* _To do_:
Reproduce the entries shown below only from the line with "surface, 5.7 Å" down to the line with "surface, 11.8 Å", keeping both end lines and copying each one exactly.

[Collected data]
◆ ◆ ◆ ◆ ◆ ◆ ◆

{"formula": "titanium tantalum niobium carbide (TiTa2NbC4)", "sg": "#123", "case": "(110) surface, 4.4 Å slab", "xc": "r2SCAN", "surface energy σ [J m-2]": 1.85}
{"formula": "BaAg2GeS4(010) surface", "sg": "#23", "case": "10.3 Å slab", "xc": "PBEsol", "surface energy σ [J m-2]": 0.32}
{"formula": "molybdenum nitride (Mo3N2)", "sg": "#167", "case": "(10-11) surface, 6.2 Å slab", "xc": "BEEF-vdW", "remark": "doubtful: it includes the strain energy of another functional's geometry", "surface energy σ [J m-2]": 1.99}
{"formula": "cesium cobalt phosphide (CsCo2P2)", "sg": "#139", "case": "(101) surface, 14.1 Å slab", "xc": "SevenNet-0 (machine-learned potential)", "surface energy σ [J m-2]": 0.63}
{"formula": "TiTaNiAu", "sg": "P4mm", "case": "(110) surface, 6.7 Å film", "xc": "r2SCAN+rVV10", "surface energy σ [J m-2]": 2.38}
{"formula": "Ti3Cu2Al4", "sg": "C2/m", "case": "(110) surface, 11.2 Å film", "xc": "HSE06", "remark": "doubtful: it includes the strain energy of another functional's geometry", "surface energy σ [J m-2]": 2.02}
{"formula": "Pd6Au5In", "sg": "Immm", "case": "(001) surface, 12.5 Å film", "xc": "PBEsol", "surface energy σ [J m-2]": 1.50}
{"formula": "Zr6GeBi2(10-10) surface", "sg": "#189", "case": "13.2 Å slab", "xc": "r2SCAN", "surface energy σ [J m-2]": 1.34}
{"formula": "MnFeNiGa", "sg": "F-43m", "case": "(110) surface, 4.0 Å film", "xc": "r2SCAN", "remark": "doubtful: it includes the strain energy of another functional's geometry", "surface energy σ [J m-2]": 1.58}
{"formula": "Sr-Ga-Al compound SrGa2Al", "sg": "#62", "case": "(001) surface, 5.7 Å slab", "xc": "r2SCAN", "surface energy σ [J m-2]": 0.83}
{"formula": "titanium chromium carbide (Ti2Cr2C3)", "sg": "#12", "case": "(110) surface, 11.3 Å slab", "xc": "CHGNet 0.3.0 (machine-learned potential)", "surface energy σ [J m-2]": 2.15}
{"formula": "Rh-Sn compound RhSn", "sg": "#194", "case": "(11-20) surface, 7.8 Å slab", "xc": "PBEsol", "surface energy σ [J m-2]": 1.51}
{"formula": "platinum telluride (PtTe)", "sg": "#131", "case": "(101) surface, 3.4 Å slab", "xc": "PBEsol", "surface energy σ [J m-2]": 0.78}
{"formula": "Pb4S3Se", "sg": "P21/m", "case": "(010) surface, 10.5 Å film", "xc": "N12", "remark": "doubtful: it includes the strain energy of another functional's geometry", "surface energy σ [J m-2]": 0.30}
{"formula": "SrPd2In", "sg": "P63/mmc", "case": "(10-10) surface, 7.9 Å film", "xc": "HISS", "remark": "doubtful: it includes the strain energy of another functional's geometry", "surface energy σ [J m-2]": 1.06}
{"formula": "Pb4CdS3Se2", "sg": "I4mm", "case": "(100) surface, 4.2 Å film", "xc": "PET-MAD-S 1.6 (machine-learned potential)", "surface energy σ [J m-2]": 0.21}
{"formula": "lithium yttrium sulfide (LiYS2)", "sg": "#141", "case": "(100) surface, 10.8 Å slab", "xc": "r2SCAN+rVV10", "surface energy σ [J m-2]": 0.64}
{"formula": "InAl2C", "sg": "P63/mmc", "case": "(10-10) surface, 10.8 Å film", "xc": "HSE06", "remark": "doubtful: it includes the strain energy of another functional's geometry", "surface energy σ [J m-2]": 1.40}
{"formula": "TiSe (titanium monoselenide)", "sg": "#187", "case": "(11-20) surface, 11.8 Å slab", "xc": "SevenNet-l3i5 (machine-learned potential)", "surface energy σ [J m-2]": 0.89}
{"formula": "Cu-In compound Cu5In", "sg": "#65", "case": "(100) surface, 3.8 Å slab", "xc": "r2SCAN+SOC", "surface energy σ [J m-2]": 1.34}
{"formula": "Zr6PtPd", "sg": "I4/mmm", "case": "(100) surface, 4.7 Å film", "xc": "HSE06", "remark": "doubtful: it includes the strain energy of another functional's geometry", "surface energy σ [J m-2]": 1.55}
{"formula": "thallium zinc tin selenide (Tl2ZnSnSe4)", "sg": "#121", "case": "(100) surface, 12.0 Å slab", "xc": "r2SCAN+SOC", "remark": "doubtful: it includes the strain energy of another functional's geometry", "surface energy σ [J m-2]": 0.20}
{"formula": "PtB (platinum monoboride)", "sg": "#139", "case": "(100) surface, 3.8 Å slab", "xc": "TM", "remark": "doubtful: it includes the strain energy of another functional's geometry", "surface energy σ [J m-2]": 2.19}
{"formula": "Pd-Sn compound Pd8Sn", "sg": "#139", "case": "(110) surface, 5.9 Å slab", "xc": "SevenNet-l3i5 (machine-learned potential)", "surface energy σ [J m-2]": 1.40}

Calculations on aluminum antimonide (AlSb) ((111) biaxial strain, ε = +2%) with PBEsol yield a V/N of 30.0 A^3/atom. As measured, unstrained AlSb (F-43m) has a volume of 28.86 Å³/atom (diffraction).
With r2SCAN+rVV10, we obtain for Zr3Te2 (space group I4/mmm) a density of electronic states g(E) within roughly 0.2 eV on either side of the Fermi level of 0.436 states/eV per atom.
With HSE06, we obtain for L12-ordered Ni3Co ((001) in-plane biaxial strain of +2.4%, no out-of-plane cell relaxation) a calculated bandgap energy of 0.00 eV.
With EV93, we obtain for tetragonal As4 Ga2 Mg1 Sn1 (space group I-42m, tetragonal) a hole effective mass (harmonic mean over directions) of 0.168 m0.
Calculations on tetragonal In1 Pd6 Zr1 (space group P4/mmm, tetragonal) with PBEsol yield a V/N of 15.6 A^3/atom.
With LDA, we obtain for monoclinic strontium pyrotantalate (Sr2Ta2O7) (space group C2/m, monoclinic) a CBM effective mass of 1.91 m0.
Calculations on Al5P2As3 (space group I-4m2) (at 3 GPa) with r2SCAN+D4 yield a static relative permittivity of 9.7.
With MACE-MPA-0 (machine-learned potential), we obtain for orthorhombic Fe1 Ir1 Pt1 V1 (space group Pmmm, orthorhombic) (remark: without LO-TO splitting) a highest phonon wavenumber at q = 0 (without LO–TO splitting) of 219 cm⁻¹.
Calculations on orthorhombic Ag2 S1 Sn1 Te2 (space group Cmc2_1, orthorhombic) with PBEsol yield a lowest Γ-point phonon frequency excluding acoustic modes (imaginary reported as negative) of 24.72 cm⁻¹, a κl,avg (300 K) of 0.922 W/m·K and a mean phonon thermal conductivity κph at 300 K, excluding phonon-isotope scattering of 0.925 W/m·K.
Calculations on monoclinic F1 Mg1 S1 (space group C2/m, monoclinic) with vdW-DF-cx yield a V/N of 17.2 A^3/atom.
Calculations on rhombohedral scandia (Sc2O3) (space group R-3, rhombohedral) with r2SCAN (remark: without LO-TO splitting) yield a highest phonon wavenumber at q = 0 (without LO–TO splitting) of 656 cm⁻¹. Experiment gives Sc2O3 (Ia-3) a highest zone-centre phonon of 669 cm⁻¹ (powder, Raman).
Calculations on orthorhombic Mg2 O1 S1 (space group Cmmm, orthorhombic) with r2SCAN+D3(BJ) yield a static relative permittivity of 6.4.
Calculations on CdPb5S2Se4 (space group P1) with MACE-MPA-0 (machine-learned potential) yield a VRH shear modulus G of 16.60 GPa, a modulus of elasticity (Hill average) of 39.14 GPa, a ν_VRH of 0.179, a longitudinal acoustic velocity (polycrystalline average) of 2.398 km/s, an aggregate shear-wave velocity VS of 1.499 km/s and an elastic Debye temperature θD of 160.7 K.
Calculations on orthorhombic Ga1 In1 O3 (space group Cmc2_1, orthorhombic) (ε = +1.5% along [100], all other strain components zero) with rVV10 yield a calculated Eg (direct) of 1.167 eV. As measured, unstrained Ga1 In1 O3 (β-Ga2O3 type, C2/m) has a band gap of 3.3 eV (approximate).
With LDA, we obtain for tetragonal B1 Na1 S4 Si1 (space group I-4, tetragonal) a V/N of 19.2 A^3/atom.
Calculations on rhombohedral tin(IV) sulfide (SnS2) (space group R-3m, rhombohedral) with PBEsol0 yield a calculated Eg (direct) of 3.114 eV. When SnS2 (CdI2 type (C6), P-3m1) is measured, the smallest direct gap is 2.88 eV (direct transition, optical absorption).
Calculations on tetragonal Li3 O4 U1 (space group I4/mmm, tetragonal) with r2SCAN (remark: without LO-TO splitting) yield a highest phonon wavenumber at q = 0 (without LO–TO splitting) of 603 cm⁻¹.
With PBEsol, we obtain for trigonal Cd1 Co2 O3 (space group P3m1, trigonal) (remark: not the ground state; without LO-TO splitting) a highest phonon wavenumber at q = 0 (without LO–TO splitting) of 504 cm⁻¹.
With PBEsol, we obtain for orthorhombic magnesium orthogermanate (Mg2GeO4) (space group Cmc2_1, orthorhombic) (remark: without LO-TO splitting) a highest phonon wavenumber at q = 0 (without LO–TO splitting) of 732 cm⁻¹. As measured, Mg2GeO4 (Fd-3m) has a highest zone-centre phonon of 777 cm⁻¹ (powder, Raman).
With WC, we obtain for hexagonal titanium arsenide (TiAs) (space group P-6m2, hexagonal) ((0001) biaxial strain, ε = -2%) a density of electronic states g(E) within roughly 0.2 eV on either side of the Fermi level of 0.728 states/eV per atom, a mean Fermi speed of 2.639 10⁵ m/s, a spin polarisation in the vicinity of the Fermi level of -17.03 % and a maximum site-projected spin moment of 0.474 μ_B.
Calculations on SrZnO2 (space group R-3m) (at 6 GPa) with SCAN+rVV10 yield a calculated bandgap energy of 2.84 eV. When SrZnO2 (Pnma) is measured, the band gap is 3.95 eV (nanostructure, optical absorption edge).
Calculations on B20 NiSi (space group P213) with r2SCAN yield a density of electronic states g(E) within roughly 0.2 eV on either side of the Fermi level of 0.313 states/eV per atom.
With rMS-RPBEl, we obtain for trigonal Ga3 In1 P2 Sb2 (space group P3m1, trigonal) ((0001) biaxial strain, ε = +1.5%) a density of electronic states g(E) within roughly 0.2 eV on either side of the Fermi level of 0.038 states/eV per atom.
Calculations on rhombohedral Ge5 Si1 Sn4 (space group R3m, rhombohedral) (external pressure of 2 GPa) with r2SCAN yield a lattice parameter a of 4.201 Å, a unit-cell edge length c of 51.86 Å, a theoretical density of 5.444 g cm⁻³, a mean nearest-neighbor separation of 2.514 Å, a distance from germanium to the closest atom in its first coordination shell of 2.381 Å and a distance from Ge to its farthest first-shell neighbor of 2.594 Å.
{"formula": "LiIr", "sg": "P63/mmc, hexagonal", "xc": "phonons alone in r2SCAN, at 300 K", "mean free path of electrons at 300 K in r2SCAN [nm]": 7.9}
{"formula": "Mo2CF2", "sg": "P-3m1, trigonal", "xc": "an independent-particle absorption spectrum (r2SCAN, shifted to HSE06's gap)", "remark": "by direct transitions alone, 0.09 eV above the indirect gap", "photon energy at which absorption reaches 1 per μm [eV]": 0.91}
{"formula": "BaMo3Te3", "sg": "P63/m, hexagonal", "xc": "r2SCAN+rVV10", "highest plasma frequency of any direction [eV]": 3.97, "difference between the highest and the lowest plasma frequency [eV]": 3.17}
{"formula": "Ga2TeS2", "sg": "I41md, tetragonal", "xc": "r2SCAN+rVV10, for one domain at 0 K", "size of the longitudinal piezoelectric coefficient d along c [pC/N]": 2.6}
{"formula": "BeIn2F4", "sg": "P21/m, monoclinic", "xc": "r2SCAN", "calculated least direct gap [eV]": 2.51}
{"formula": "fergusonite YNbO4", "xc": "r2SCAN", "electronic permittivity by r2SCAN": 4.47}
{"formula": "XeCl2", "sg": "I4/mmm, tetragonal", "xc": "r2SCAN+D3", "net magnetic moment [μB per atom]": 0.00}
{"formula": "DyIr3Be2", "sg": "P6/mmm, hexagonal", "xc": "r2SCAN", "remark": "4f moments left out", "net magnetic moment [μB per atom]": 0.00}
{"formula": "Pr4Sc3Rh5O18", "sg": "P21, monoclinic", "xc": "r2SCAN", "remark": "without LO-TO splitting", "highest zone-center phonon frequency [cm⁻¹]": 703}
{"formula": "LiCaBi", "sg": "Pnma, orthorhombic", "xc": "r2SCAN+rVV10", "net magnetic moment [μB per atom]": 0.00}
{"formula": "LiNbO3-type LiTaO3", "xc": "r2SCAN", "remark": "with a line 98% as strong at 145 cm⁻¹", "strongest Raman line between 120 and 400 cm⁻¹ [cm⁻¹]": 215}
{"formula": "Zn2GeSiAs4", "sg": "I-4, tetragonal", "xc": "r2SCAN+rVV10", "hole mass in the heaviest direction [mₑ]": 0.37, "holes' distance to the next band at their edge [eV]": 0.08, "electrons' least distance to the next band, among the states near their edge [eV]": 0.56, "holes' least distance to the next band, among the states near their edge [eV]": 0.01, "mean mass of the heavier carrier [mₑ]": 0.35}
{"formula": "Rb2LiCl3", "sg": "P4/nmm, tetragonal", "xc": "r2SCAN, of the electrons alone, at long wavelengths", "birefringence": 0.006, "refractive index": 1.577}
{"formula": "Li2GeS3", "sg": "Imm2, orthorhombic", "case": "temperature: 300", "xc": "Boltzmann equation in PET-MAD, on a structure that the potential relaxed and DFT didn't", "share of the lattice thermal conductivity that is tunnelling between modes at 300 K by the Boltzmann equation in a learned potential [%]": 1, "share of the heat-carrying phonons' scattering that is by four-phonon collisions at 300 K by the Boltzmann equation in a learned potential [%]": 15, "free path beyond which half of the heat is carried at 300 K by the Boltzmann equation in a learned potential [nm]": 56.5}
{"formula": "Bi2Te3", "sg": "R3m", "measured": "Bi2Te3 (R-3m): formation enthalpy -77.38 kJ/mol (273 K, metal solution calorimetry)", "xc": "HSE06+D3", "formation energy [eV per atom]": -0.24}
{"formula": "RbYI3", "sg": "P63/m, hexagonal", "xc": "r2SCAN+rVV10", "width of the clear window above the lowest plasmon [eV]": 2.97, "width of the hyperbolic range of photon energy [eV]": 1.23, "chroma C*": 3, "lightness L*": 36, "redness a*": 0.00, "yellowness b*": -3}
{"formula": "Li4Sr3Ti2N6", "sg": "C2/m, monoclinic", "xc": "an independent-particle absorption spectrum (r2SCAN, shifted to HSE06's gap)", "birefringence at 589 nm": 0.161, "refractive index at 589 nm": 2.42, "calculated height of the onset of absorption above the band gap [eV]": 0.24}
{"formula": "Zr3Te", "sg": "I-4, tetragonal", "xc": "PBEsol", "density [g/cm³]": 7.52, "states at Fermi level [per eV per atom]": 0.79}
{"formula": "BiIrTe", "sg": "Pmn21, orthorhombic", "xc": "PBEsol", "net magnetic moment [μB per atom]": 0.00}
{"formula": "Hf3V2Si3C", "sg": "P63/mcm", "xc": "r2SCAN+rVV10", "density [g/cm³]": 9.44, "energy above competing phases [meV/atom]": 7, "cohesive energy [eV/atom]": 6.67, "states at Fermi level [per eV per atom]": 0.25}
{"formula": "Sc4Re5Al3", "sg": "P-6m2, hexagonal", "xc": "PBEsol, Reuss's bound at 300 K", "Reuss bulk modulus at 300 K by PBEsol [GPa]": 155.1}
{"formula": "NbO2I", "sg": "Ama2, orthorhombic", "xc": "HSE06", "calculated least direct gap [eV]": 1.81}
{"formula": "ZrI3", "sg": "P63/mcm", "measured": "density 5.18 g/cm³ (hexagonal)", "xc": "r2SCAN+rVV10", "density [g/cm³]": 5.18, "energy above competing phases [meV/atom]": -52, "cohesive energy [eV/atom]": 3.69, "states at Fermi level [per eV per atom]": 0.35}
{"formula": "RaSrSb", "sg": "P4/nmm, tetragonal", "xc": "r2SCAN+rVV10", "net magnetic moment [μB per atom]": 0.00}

◆ ◆ ◆ ◆ ◆ ◆ ◆

* _Written response_:
{"formula": "Sr-Ga-Al compound SrGa2Al", "sg": "#62", "case": "(001) surface, 5.7 Å slab", "xc": "r2SCAN", "surface energy σ [J m-2]": 0.83}
{"formula": "titanium chromium carbide (Ti2Cr2C3)", "sg": "#12", "case": "(110) surface, 11.3 Å slab", "xc": "CHGNet 0.3.0 (machine-learned potential)", "surface energy σ [J m-2]": 2.15}
{"formula": "Rh-Sn compound RhSn", "sg": "#194", "case": "(11-20) surface, 7.8 Å slab", "xc": "PBEsol", "surface energy σ [J m-2]": 1.51}
{"formula": "platinum telluride (PtTe)", "sg": "#131", "case": "(101) surface, 3.4 Å slab", "xc": "PBEsol", "surface energy σ [J m-2]": 0.78}
{"formula": "Pb4S3Se", "sg": "P21/m", "case": "(010) surface, 10.5 Å film", "xc": "N12", "remark": "doubtful: it includes the strain energy of another functional's geometry", "surface energy σ [J m-2]": 0.30}
{"formula": "SrPd2In", "sg": "P63/mmc", "case": "(10-10) surface, 7.9 Å film", "xc": "HISS", "remark": "doubtful: it includes the strain energy of another functional's geometry", "surface energy σ [J m-2]": 1.06}
{"formula": "Pb4CdS3Se2", "sg": "I4mm", "case": "(100) surface, 4.2 Å film", "xc": "PET-MAD-S 1.6 (machine-learned potential)", "surface energy σ [J m-2]": 0.21}
{"formula": "lithium yttrium sulfide (LiYS2)", "sg": "#141", "case": "(100) surface, 10.8 Å slab", "xc": "r2SCAN+rVV10", "surface energy σ [J m-2]": 0.64}
{"formula": "InAl2C", "sg": "P63/mmc", "case": "(10-10) surface, 10.8 Å film", "xc": "HSE06", "remark": "doubtful: it includes the strain energy of another functional's geometry", "surface energy σ [J m-2]": 1.40}
{"formula": "TiSe (titanium monoselenide)", "sg": "#187", "case": "(11-20) surface, 11.8 Å slab", "xc": "SevenNet-l3i5 (machine-learned potential)", "surface energy σ [J m-2]": 0.89}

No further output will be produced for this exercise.